That said, the one of those three elements that remains most at large for the 2013 season is the performance of their quarterback. The Colts will have high expectations, but all of those will hinge on the production of their rising star, Andrew Luck.
Luck immediately proved himself as a leader and playmaker under center. He broke the rookie record with 4,374 passing yards and threw 23 touchdowns. He also proved his ability to perform in the clutch with four fourth-quarter comebacks, according to Pro Football Reference.
There are some areas, however, in which Luck must significantly improve. While he made plenty of big plays last season, he struggled with his accuracy, completing just 54.1 percent of his passes and throwing 18 interceptions.
The Colts will be looking for Luck to make significant progress upon those numbers while continuing to make big plays and lead the team to clutch victories. If not, their hope of making it back to the playoffs could be out of luck.
The Jacksonville Jaguars have made some significant changes this offseason, adding a new coach and general manager while reworking much of their personnel, especially on defense. That said, they still have a very uncertain quarterback situation, one that is going to need help from the Jaguars' ground game.
Unfortunately for the Jaguars, neither their passing nor rushing game was very effective last season. Maurice Jones-Drew missed the final 10 games of last season with a foot fracture and is still recovering from that injury, according to the Florida Times-Union.
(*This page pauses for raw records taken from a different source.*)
Computed values

| formula | symmetry | functional | result |
|---|---|---|---|
| tetragonal La4Ir2Pt | I-42d | r²SCAN | distance between the nearest lanthanum and iridium atoms 2.83 Å; distance between the nearest lanthanum and platinum atoms 2.94 Å |
| monoclinic Ce2WMoN6 | P2_1/c | r²SCAN | V/N 12.1 A^3/atom |
| hexagonal SrRh3Si2 | P6/mmm | r²SCAN | average Bader volume per Sr atom 17.2 Å3; average Bader volume per Rh atom 19.5 Å3; average Bader volume per Si atom 12.1 Å3 |
| CaMg2CuAu4 | R-3m | r²SCAN | ΔH_f -0.50 eV atom⁻¹ |
| rhombohedral Ag3SnTe3 | R-3 | r²SCAN+rVV10 | density of states at the Fermi level 0.25 per eV per atom |
| cubic Cs2RbBiF6 | Fm-3m | r²SCAN shifted to the HSE06 gap + SOC | static refractive index n(0) 1.55; clamped-ion dielectric permittivity ε(∞) 2.41; index of refraction n for 589 nm light 1.57; Abbe no. 40; direct optical absorption onset E_onset at 1 μm⁻¹ 5.33 eV; calculated absorption onset relative to the band gap 0.02 eV |
| orthorhombic Sr3Pt3Al | Cmcm | r²SCAN | V/N 24.8 A^3/atom |
| Cs2TiO2S | Cmcm | r²SCAN | Cs 5p orbital occupancy per atom 5.9; Cs 5p-band center vs. VBM (occupied states) -7.68 eV; Ti 3d orbital occupancy per atom 2.2; Ti 3d-band center vs. VBM (occupied states) -2.60 eV; O 2p orbital occupancy per atom 5.0; O 2p-band center vs. VBM (occupied states) -2.25 eV |
| rhombohedral Hf2CAs | R3m | r²SCAN | average Bader volume per Hf atom 12.8 Å3; average Bader volume per C atom 14.9 Å3; average Bader volume per As atom 22.9 Å3 |
| hexagonal Zr2GeN | P6_3/mmc | r²SCAN | ΔH_f -1.28 eV atom⁻¹ |
| orthorhombic LiMgVO4 | Cmcm | r²SCAN | energy spacing of the two uppermost valence bands 0.06 eV |
| hexagonal Nb4AuGeC2 | P-6m2 | r²SCAN | R at λ = 450 nm 48 %; R at λ = 550 nm 47 %; R at λ = 633 nm 55 %; R at λ = 650 nm 55 % |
DFT results

Compound  System  Functional  Remark  Result
fcc Cu(001) / Ru-terminated CsCl-type RuAl(001) junction  written bottom/top, 13:10 surface unit cells matched, mismatch strain up to 1.7%, each crystal twisted by 15° from the previous one (close-packed rows)  LDA + Landauer transport  the same calculation in r2SCAN missed its lab check on sharp joins of pure metals; an idealized interface; its magnetic state is unsure; a layer is distorted or partly rebuilt; a lower structure may exist  Sharvin-corrected specific resistance 1.07 fΩ m²; mean probability of electron backscattering into the lower Cu for incidence from that side 52.7 %; mean electron reflection probability for incidence from the upper RuAl 58.2 %; Landauer G/A 0.5203 ×10¹⁵ S/m²
intrinsic stacking fault on (1 1 1) with displacement vector 1/6[1 1 -2] in fcc Ir  -  PBEsol + Landauer transport  the same calculation in r2SCAN missed its lab check  Sharvin-corrected specific resistance 0.134 fΩ m²; average probability of electron reflection 20.4 %; Landauer G/A 1.519 ×10¹⁵ S/m²
bcc Mo(110)/fcc Ir(111) interface  most stable of 3 small trial structures, stack order bottom-up, domain matching of 14:15 surface cells, strains within 1.1%, 11° in-plane rotation between close-packed directions, random site exchange of ~25% of atoms between the two interfacial planes  LAK + Landauer transport  the same calculation in r2SCAN missed its lab check on sharp joins of pure metals; the mixing is imposed, and needn't be stable  Sharvin-corrected specific resistance 1.05 fΩ m²; mean probability of electron backscattering into the lower Mo for incidence from that side 49.6 %; mean electron reflection probability for incidence from the upper Ir 69.3 %; Landauer G/A 0.5686 ×10¹⁵ S/m²
bcc Mo(110) / Ti-terminated Mn5Si3-type Ti5Si3(10-10) junction  written bottom/top, 11:2 surface unit cells matched, mismatch strain up to 1.1%, each crystal twisted by 8° from the previous one (close-packed rows)  r²SCAN + Landauer transport  this method missed its lab check on sharp joins of pure metals; an idealized interface  Sharvin-corrected specific resistance 3.14 fΩ m²; mean probability of electron backscattering into the lower Mo for incidence from that side 83.8 %; mean electron reflection probability for incidence from the upper Ti5Si3 33.8 %; Landauer G/A 0.1875 ×10¹⁵ S/m²
[1-100] symmetric tilt grain boundary with boundary plane (11-29) in hcp Ru  -  r²SCAN + Landauer transport  this method missed its lab check; may not be converged  Sharvin-corrected specific resistance 0.696 fΩ m²; average probability of electron reflection 54.9 %; Landauer G/A 0.7887 ×10¹⁵ S/m²
the Σ27 (552)[1-10] symmetric tilt grain boundary in bcc W  -  LAK + Landauer transport  the same calculation in r2SCAN missed its lab check  Sharvin-corrected specific resistance 2.24 fΩ m²; average probability of electron reflection 61.7 %; Landauer G/A 0.2752 ×10¹⁵ S/m²
Σ53 (6-41)[11-2] symmetric tilt grain boundary in CsCl-type IrAl  -  PBEsol + spin-orbit coupling + Landauer transport  the same calculation in r2SCAN missed its lab check on pure metals' clean boundaries; may not be converged  Sharvin-corrected specific resistance 8.03 fΩ m²; average probability of electron reflection 71.2 %; Landauer G/A 0.08867 ×10¹⁵ S/m²
the hcp Ru(0001) / 4 atomic planes of rock-salt HfN(001) / hcp Ru(0001) junction  listed from the bottom up, matched at 5:3:5 surface cells, strained by up to 2.3%, each crystal's close-packed rows turned from the last one's by 14° then 14°  LAK + Landauer transport  the same calculation in r2SCAN missed its lab check on sharp joins of pure metals; an idealized interface  Sharvin-corrected specific resistance 3.58 fΩ m²; average probability of electron reflection 85.9 %; Landauer G/A 0.2402 ×10¹⁵ S/m²
C11b WSi2(110) homojunction with an interfacial chlorine coverage of 7.1 atoms/nm²  stacking from bottom to top, close-packed rows parallel  PBEsol + Landauer transport  the same calculation in r2SCAN missed its lab check on sharp joins of pure metals; an idealized interface; sensitive to the cell, as the crystal has few channels  Sharvin-corrected specific resistance 9.61 fΩ m²; average probability of electron reflection 56.9 %; Landauer G/A 0.05918 ×10¹⁵ S/m²
the (11-22)[1-100] symmetric tilt grain boundary in hcp Os  -  PBEsol + Landauer transport  the same calculation in r2SCAN missed its lab check  Sharvin-corrected specific resistance 0.534 fΩ m²; average probability of electron reflection 42.6 %; Landauer G/A 0.7978 ×10¹⁵ S/m²
asymmetric 48.2° grain boundary (5 -7 1)/(-1 -1 1) (Σ15) in fcc Cu  -  LAK + Landauer transport  the same calculation in r2SCAN missed its lab check  Sharvin-corrected specific resistance 0.236 fΩ m²; mean electron reflection probability for incidence from the (5 -7 1) grain 22.6 %; mean electron reflection probability for incidence from the (-1 -1 1) grain 19.8 %; Landauer G/A 0.8969 ×10¹⁵ S/m²
(111) fcc Rh/(0001) C40 NbSi2 heterojunction  layers bottom-up, 3:1 surface cells, max. strain 1.5%, close-packed directions parallel  r²SCAN + Landauer transport  this method missed its lab check on sharp joins of pure metals; an idealized interface; it has moments that may be an artifact  Sharvin-corrected specific resistance 2.83 fΩ m²; mean probability of electron backscattering into the lower Rh for incidence from that side 89.7 %; mean electron reflection probability for incidence from the upper NbSi2 36.3 %; Landauer G/A 0.2230 ×10¹⁵ S/m²
fcc Cu(111) / Zr-terminated CrB-type ZrSi(010) junction  layers bottom-up, 15:6 surface cells, max. strain 1.5%, close-packed directions parallel  LAK + Landauer transport  the same calculation in r2SCAN missed its lab check on sharp joins of pure metals; an idealized interface  Sharvin-corrected specific resistance 3.99 fΩ m²; mean probability of electron backscattering into the lower Cu for incidence from that side 85.2 %; mean electron reflection probability for incidence from the upper ZrSi 45.9 %; Landauer G/A 0.1643 ×10¹⁵ S/m²
the Ta-terminated rock-salt TaN(111) / fcc Rh(111) junction  listed from the bottom up, matched at 3:4 surface cells, strained by up to 0.1%, each crystal's close-packed rows turned from the last one's by 30°  r²SCAN + Landauer transport  this method missed its lab check on sharp joins of pure metals; an idealized interface; it has moments that may be an artifact  Sharvin-corrected specific resistance 1.00 fΩ m²; average electron reflection probability R from the lower TaN side 61.2 %; mean electron reflection probability for incidence from the upper Rh 70.3 %; Landauer G/A 0.6540 ×10¹⁵ S/m²
the L12 Al3Sc(111) / C54 TiSi2(001) junction  listed from the bottom up, matched at 3:4 surface cells, strained by up to 2.7%, close-packed rows parallel, with a the shortest axis and c the longest  LAK + Landauer transport  the same calculation in r2SCAN missed its lab check on sharp joins of pure metals; an idealized interface  Sharvin-corrected specific resistance 1.96 fΩ m²; average electron reflection probability R from the lower Al3Sc side 52.8 %; mean electron reflection probability for incidence from the upper TiSi2 49.2 %; Landauer G/A 0.2600 ×10¹⁵ S/m²
bcc-Mo(110)/H/bcc-Mo(110) with an interfacial H areal density of 3.6 nm⁻²  stacking from bottom to top, close-packed rows parallel  PBEsol + Landauer transport  the same calculation in r2SCAN missed its lab check on sharp joins of pure metals; an idealized interface  Sharvin-corrected specific resistance 0.0978 fΩ m²; average probability of electron reflection 10.5 %; Landauer G/A 1.072 ×10¹⁵ S/m²
(30-31) TB in TaN (WC structure)  -  r²SCAN + Landauer transport  this method missed its lab check on pure metals' clean boundaries; sensitive to the cell, as the crystal has few channels  Sharvin-corrected specific resistance 75.9 fΩ m²; average probability of electron reflection 72.1 %; Landauer G/A 0.009498 ×10¹⁵ S/m²
(111) TB in NiSi (MnP structure)  -  r²SCAN + Landauer transport  this method missed its lab check on pure metals' clean boundaries  Sharvin-corrected specific resistance 1.55 fΩ m²; average probability of electron reflection 48.6 %; Landauer G/A 0.3141 ×10¹⁵ S/m²
Σ41 (910)[001] symmetric tilt grain boundary in fcc Al  -  r²SCAN + Landauer transport  this method missed its lab check  Sharvin-corrected specific resistance 0.197 fΩ m²; average probability of electron reflection 22.4 %; Landauer G/A 1.136 ×10¹⁵ S/m²
W2N (fcc metal with ordered N in half of its octahedral holes)(001) / bcc W(110) junction  written bottom/top, 3:8 surface unit cells matched, mismatch strain up to 2.3%, each crystal twisted by 8° from the previous one (close-packed rows)  PBEsol + spin-orbit coupling + Landauer transport  the same calculation in r2SCAN missed its lab check on sharp joins of pure metals; an idealized interface; may not be converged; a lower structure may exist  Sharvin-corrected specific resistance 3.42 fΩ m²; average electron reflection probability R from the lower W2N side 70.3 %; mean electron reflection probability for incidence from the upper W 73.0 %; Landauer G/A 0.2092 ×10¹⁵ S/m²
asymmetric 61.9° grain boundary (1 -5 5)/(-7 -1 1) (Σ17) in L12 Al3Sc  -  PBEsol + Landauer transport  the same calculation in r2SCAN missed its lab check on pure metals' clean boundaries; may depend on the cell's size; a form of nearly equal energy has another resistance  Sharvin-corrected specific resistance 1.75 fΩ m²; mean electron reflection probability for incidence from the (1 -5 5) grain 49.8 %; mean electron reflection probability for incidence from the (-7 -1 1) grain 50.5 %; Landauer G/A 0.2859 ×10¹⁵ S/m²
the Σ43 (761)[-111] symmetric tilt grain boundary in fcc Rh  -  LAK + Landauer transport  the same calculation in r2SCAN missed its lab check; a lower structure may exist; may depend on the cell's size  Sharvin-corrected specific resistance 0.269 fΩ m²; average probability of electron reflection 38.7 %; Landauer G/A 1.436 ×10¹⁵ S/m²
D022 Al3Nb(112) / 2.4 O atoms per nm² / D022 Al3Nb(112) junction  lower layer first, close-packed directions parallel, aligned electrodes  r²SCAN + Landauer transport  this method missed its lab check on sharp joins of pure metals; an idealized interface; sensitive to the cell, as the crystal has few channels  Sharvin-corrected specific resistance 7.10 fΩ m²; average probability of electron reflection 41.6 %; Landauer G/A 0.05860 ×10¹⁵ S/m²
fcc Ir(111) / ~15 Å melt-quenched TaN / fcc Ir(111) junction  lowest-energy of 3 small structures, listed bottom→top, close-packed directions aligned, lower and upper leads twinned  PBEsol + Landauer transport  the same calculation in r2SCAN missed its lab check on sharp joins of pure metals; a learned potential made the glass  Sharvin-corrected specific resistance 5.55 fΩ m²; average probability of electron reflection 91.5 %; Landauer G/A 0.1647 ×10¹⁵ S/m²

First-principles data

[DFT (r2SCAN)] PdPtCuSn [F-43m]: interband ε2 (0.5 eV) = 45, interband ε2 (0.75 eV) = 11, interband ε2 (1 eV) = 4.5, interband ε2 (1.25 eV) = 2.5, interband ε2 (1.5 eV) = 2.8, interband ε2 (2 eV) = 7.5
[DFT (r2SCAN)] Mg4RhPt3 [P4/mmm]: interband ε2 (0.5 eV) = 88, interband ε2 (0.75 eV) = 69, interband ε2 (1 eV) = 44, interband ε2 (1.25 eV) = 33, interband ε2 (1.5 eV) = 23, interband ε2 (2 eV) = 14
[DFT (r2SCAN)] Ca2Pt4Al3Ge [P-4m2]: interband ε2 (3 eV) = 7.0, interband ε2 (5 eV) = 6.0
[DFT (r2SCAN)] Mg2Rh3Ga [Cmmm]: interband ε2 (0.5 eV) = 36, interband ε2 (0.75 eV) = 27, interband ε2 (1 eV) = 19, interband ε2 (1.25 eV) = 13, interband ε2 (1.5 eV) = 12, interband ε2 (2 eV) = 14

Jones-Drew is expected to be back in time for training camp, according to NFL.com, but the Jaguars will need him to be 100 percent and to stay that way during the 2013 season. They will be hoping for significant progress from third-year quarterback Blaine Gabbert this season, but will continue to rely heavily on Jones-Drew's rushing ability on offense, especially following the free-agent departure of Rashad Jennings.
If Jones-Drew has another injury-plagued season, Jacksonville will likely be in line for another top-five draft selection in 2014.
After years of being labeled a draft bust, 2005 No. 1 overall pick Alex Smith finally looked like the quarterback he was supposed to be when he was Jim Harbaugh's starting quarterback for the San Francisco 49ers in 2011.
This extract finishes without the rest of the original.